> **ASSIGNED TASK 1**
According to the blog post on PCB design for railway applications, what is the job title of Celia Fernandez?
> **ASSIGNED TASK 2**
List the three parts of the railway area for which NCAB produces PCBs, as named in the blog post on PCB design for railway applications.
> **ASSIGNED TASK 3**
Check each statement against the blog post on PCB design for railway applications, answering yes if it agrees and no if it doesn't, and quote the words that decide it: (a) IEC 61508 is published by the International Electrotechnical Commission. (b) SIL stands for System Integration Level. (c) IEC 61508 has five fundamental principles.

> **GIVEN PASSAGE**

-- Opening Marker --

PCB design for railway applications: regulations and considerations

by Celia Fernandez, Field Application Engineer

When designing an application for the railway sector, there is a set of regulations and considerations that should be considered. In this blog post, we’ll outline some of these regulations, for example IEC 61508 and CENELEC, and the set of standards that should be followed.

Railway tracks and trains
Some application that NCAB produces PCBs for within the railway area are PCBs for the railway track, control center and trainset.

In general, when a PCB designer faces the challenge of creating a printed circuit board for a railway application, the common regulation for the design of the railway application that one should refer to is UNE-EN 50124-1 – The European Standard. However, given the high reliability required for most railway applications, another fundamental standard is to be considered: IEC 61508 – An international standard published by the International Electrotechnical Commission.

Regulations for railway applications   

IEC 61508 Regulations

IEC 61508 provides functional safety standards for the lifecycle of electrical, electronic, or programmable electronic (E/E/PE) systems. Two of those standards being:

  • Specific architecture requirements to comply with SIL (Safety Integrity Level)
  • Methodology for obtaining FCC (Federal Communications Commission) compliance. They do not consider the concept of Fail Safe.
PCB cross section
Graphical representation of a cross section of an integrated circuit.

There are three fundamental principles in IEC 61508:

  • Zero risk “can never be achieved.”

-- Closing Marker --

> **RECORDED DATA**
-- Opening Marker --

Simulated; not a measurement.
{"formula": "Rb2S2", "space_group": "P-62m", "property": "Raman spectrum", "method": {"name": "harmonic modes at Γ, from force constants by displacements in r²SCAN+rVV10, and Born charges and Raman tensors by perturbation theory in r²SCAN, with Placzek's formula for a powder's areas at 532 nm and 300 K, off resonance", "program": "The DFT code, with our own scripts for the modes, their symmetries and their areas", "known_error": "In our tests on 40 insulators, half of 110 measured Raman lines were met within 1.4%, and nine in ten within 7%; the line of largest area was the one that is measured strongest in 8 of 10 crystals (whose spectra we took from memory), and no efficiency was set against a measured one."}, "notes": ["Strongest means of largest area. Widths aren't calculated, and a narrow line may stand taller.", "Only a few kinds of bond are examined in naming a mode's motion, so it may also stretch others.", "Polar modes are given at their transverse frequencies, with only the Raman area that is scattered within about 15 cm⁻¹ of those. Their longitudinal and oblique waves scatter at other frequencies, and are left out of the lines, the total and the shares.", "Stability away from Γ wasn't calculated.", "The remaining notes are on the crystal's structure and ground state.", "The gap in r²SCAN+rVV10 is typically 20 to 30% too narrow, by our tests."], "caution": "Some of these results are doubtful; see the notes after them.", "values": {"lines_allowed_by_symmetry": 15, "strongest_line_cm-1": 461, "strongest_line_percent_of_area": 24, "strongest_line_efficiency_1e-9_per_cm_per_sr": 53, "total_efficiency_1e-9_per_cm_per_sr": 220, "lines": [{"frequency_cm-1": 52, "symmetry": "E″", "area_percent_of_strongest": 94, "kinetic_energy_and_motion": "Rb 84%, S 16%"}, {"frequency_cm-1": 61, "symmetry": "E″", "area_percent_of_strongest": "<1", "kinetic_energy_and_motion": "Rb 95%"}, {"frequency_cm-1": 74, "symmetry": "E′", "area_percent_of_strongest": 11, "kinetic_energy_and_motion": "Rb 95%"}, {"frequency_cm-1": 76, "symmetry": "A1′", "area_percent_of_strongest": 22, "kinetic_energy_and_motion": "Rb 100%"}, {"frequency_cm-1": 77, "symmetry": "E′", "area_percent_of_strongest": "<1", "kinetic_energy_and_motion": "Rb 82%, S 18%"}, {"frequency_cm-1": 82, "symmetry": "E′", "area_percent_of_strongest": 40, "kinetic_energy_and_motion": "Rb 95%"}, {"frequency_cm-1": 104, "symmetry": "A1′", "area_percent_of_strongest": 1, "kinetic_energy_and_motion": "Rb 100%"}, {"frequency_cm-1": 122, "symmetry": "E″", "area_percent_of_strongest": 38, "kinetic_energy_and_motion": "S 92%; turns S₂ groups"}, {"frequency_cm-1": 144, "symmetry": "E′", "area_percent_of_strongest": 1, "kinetic_energy_and_motion": "S 88%; shifts S₂ groups"}, {"frequency_cm-1": 145, "symmetry": "E″", "area_percent_of_strongest": 65, "kinetic_energy_and_motion": "S 96%; turns S₂ groups"}, {"frequency_cm-1": 151, "symmetry": "E″", "area_percent_of_strongest": 2, "kinetic_energy_and_motion": "S 91%; turns S₂ groups"}, {"frequency_cm-1": 151, "symmetry": "E′", "area_percent_of_strongest": 2, "kinetic_energy_and_motion": "S 78%, Rb 22%; shifts S₂ groups"}, {"frequency_cm-1": 156, "symmetry": "E′", "area_percent_of_strongest": "<1", "kinetic_energy_and_motion": "S 78%, Rb 22%; shifts S₂ groups"}, {"frequency_cm-1": 461, "symmetry": "A1′", "area_percent_of_strongest": 100, "kinetic_energy_and_motion": "S 100%; stretches S–S"}, {"frequency_cm-1": 484, "symmetry": "A1′", "area_percent_of_strongest": 35, "kinetic_energy_and_motion": "S 100%; stretches S–S"}], "optical_modes_by_where_symmetry_allows_them": {"Raman": "4A1′ + 5E″", "infrared": "3A2″", "Raman and infrared": "6E′", "neither Raman nor infrared": "A1″ + 3A2′"}, "mean_electronic_permittivity": 2.98}, "structure": {"cell": {"a": 8.855, "c": 5.981}, "sites": [["Rb", "3f", 0.3054, 0, 0], ["Rb", "3g", 0.6408, 0, 0.5], ["S", "2e", 0, 0, 0.3228], ["S", "4h", "1/3", "2/3", 0.1786]], "relaxed_in": "r²SCAN+rVV10", "starting_structure": "a calculated one from the Materials Project"}, "ground_state": {"method": "r²SCAN+rVV10", "program": "dft", "energy_above_hull_meV_per_atom": 0, "magnetic_order": "none"}, "notes_on_the_results": {"notes": ["The line at 52 cm⁻¹ is 94% as strong as the strongest, so a small error could make them change places.", "In the vibration at 461 cm⁻¹, with the largest move of an atom taken as 0.1 Å, the first-order changes of length include 0.00 to +0.20 Å for S–S (2.12 to 2.14 Å long) and −0.06 to +0.03 Å for Rb–S (3.26 to 3.43 Å long, and changing most at 3.43).", "For the three strongest lines, the sites with at least 15% of the kinetic energy are: S2 (100%) in the A1′ line at 461 cm⁻¹; Rb1 (74%) in the E″ line at 52 cm⁻¹; S2 (93%) in the E″ line at 145 cm⁻¹. An element's sites are numbered in the structure's order.", "With a least direct gap of only 2.00 eV in r²SCAN+rVV10, the Raman strengths are rough, and in our test a gap of 1.2 eV gave ZnO the wrong strongest line. They grow fast as a gap narrows, so any error in the gap shows in them, and a laser of 2.33 eV that is near the real gap, or above it, gives other strengths, by resonance."]}, "run_times": {"this_property": ["r²SCAN+rVV10 finite-difference Γ-point phonons with their ground state (12 atoms, 45 k-points): 97 s on 4 vCPUs (Intel Xeon 6975P-C).", "r²SCAN DFPT permittivity and Born charges with their ground state (12 atoms, 45 k-points, further k-points of its own for the field's response): 17 s on 16 vCPUs (AMD EPYC).", "r²SCAN DFPT Raman tensors and χ⁽²⁾ with their ground state (12 atoms, 36 k-points, 80-point k-mesh for the density and further k-points of its own for the field's response): 85 s on 16 vCPUs (AMD EPYC).", "Together these used 34 vCPU-minutes."]}}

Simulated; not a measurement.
{"formula": "MnPd2Au3", "space_group": "Fddd", "property": "relaxed structure and formation energy", "method": {"name": "r²SCAN", "program": "our DFT code", "known_error": "On magnetic metals in our tests, it missed measured formation enthalpies by 0.08 eV per atom and volumes by 2% on average. Its competing phases and elements may have used any of our builds. Put on one zero, their energies agreed within 0.13 meV per atom in nine of ten, but about one magnetic run in fifty ended in another state."}, "notes": ["A learned potential took the relaxation's first steps, and DFT finished it. No distortion of lower symmetry was looked for, except any that an order of spins or orbitals brings, so the crystal may be unstable against one.", "The values with spin–orbit coupling rest on a further run, with no atom moved and the spins started along c. All the others leave it out. In our tests on six compounds, our DFT code and VASP differed by 0.01 eV per atom on average in the coupling's effect on the formation energy.", "The hull is built from a list of measured and predicted phases of these elements, in the same method. Most of those were relaxed by a learned potential and then loosely by DFT, which in a few left the potential's cell as it was.", "In our tests the cohesive energies of 22 transition metals missed by 0.4 eV per atom on average, and a compound carries its elements' errors in proportion.", "The states at the Fermi level are averaged over about 0.1 eV.", "A label such as Au1 counts that element's sites, in the structure's order.", "The formation energy is relative to antiferromagnetic δ-Mn (lower in r²SCAN than its usual form), fcc Pd (ferromagnetic in r²SCAN, unlike the real metal; the moments lower that metal by about 10 meV per Pd atom) and fcc Au.", "Our list of phases has no other structure of this formula, so none was compared.", "r²SCAN can give a metal moments that are too large, or that the real one lacks, and can choose the wrong order."], "structure": {"origin_choice": 2, "cell": {"a": 5.679, "b": 8.03, "c": 17.104}, "sites": [["Mn", "8a", 0.125, 0.125, 0.125], ["Pd", "16g", 0.125, 0.125, 0.2924], ["Au", "8b", 0.125, 0.125, 0.625], ["Au", "16g", 0.125, 0.125, 0.4575]], "relaxed_in": "r²SCAN", "before_relaxation": {"source": "a calculated one from the Alexandria database", "space_group": "Fddd", "origin_choice": 2, "cell": {"a": 5.703, "b": 8.159, "c": 17.166}, "sites": [["Mn", "8a", 0.125, 0.125, 0.125], ["Pd", "16g", 0.125, 0.125, 0.2917], ["Au", "8b", 0.125, 0.125, 0.625], ["Au", "16g", 0.125, 0.125, 0.4571]]}}, "values": {"formation_energy_eV_per_atom": -0.247, "energy_above_hull_meV_per_atom": 48, "cohesive_energy_eV_per_atom": 3.86, "band_gap_eV": 0.0, "states_at_fermi_level_per_eV_per_atom": 0.32, "unenhanced_sommerfeld_coefficient_mJ_per_K2_per_mol_of_atoms": 0.75, "density_g_per_cm3": 14.62, "volume_Å3_per_atom": 16.25, "magnetic_order": "antiferromagnetic", "kind_of_order_is_decided_in_this_method": true, "net_moment_μB_per_formula_unit": 0.0, "formation_energy_with_spin_orbit_eV_per_atom": -0.257, "band_gap_with_spin_orbit_eV": 0.0, "states_at_fermi_level_with_spin_orbit_per_eV_per_atom": 0.32, "dimensions_of_bonding": 3, "is_polar": false, "nearest_neighbours_Å": {"Pd–Au": 2.82, "Au–Au": 2.83, "Mn–Au": 2.83}, "neighbours": {"Mn": "6 Au (4 at 2.83 and 2 at 2.84 Å) and 6 Pd (4 at 2.84 and 2 at 2.86 Å) [cuboctahedron]", "Pd": "7 Au (1 at 2.82, 4 at 2.84 and 2 at 2.86 Å), 3 Mn (2 at 2.84 and 1 at 2.86 Å) and 2 Pd at 2.85 Å [cuboctahedron]", "Au1": "6 Au (4 at 2.83 and 2 at 2.87 Å), 4 Pd at 2.84 Å and 2 Mn at 2.84 Å [cuboctahedron]", "Au2": "5 Pd (1 at 2.82, 2 at 2.84 and 2 at 2.86 Å), 2 Mn at 2.83 Å and 5 Au (2 at 2.83, 2 at 2.86 and 1 at 2.87 Å) [cuboctahedron]"}, "lowest_mixture_of_other_formulas": [{"formula": "Mn2Pd3Au3", "space_group": "Cmmm", "share_of_atoms": 0.615, "formation_energy_eV_per_atom": -0.396, "structure_is_from": "our own calculations"}, {"formula": "Pd3Au8", "space_group": "C2/m", "share_of_atoms": 0.282, "formation_energy_eV_per_atom": -0.099, "structure_is_from": "Alexandria"}, {"formula": "MnPd2Au5", "space_group": "Pbam", "share_of_atoms": 0.103, "formation_energy_eV_per_atom": -0.232, "structure_is_from": "OQMD"}], "energy_above_that_mixture_meV_per_atom": 48}, "run_times": {"relaxation_and_ground_state": ["The learned potential PET-OMat, first guess at the structure, which DFT may not use (12 atoms): 11 s on 4 vCPUs (Intel Xeon).", "Our DFT code, r²SCAN single point, 4 runs (12 atoms, spin-polarised): from 15 s (48 k-points) to 32 s (144 k-points, light settings) on 4 vCPUs (AMD EPYC), summing to 98 s.", "Our DFT code, r²SCAN single point, 7 runs (spin-polarised): from 19 s (24 atoms, 72 k-points, light settings) to 45 s (24 atoms, 216 k-points) on 16 vCPUs, summing to 3.4 min.", "Our DFT code, r²SCAN relaxation, 2 runs (spin-polarised): 19 s (12 atoms, 189 k-points, 5 steps) and 62 s (24 atoms, 216 k-points, 6 steps) on 16 vCPUs (AMD EPYC).", "Our DFT code, r²SCAN single point with band energies (24 atoms, 216 k-points, bands at 192 k-points, spin-polarised): 2.4 min on 16 vCPUs (AMD EPYC).", "Our DFT code, r²SCAN single point with density of states (24 atoms, 48 k-points, 384-point k-mesh for the density of states, spin-polarised): 58 s on 16 vCPUs (AMD EPYC).", "Our DFT code, r²SCAN+SOC single point with density of states (24 atoms, 48 k-points, 384-point k-mesh for the density of states): 3.7 min on 16 vCPUs (AMD EPYC).", "Together these used 3.3 vCPU-hours."]}}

-- Closing Marker --

> **TASK ANSWER 1**
Field Application Engineer

> **TASK ANSWER 2**
Railway track, control center and trainset.

> **TASK ANSWER 3**
(a) Yes: "An international standard published by the International Electrotechnical Commission"
(b) No: "SIL (Safety Integrity Level)"
(c) No: "There are three fundamental principles in IEC 61508"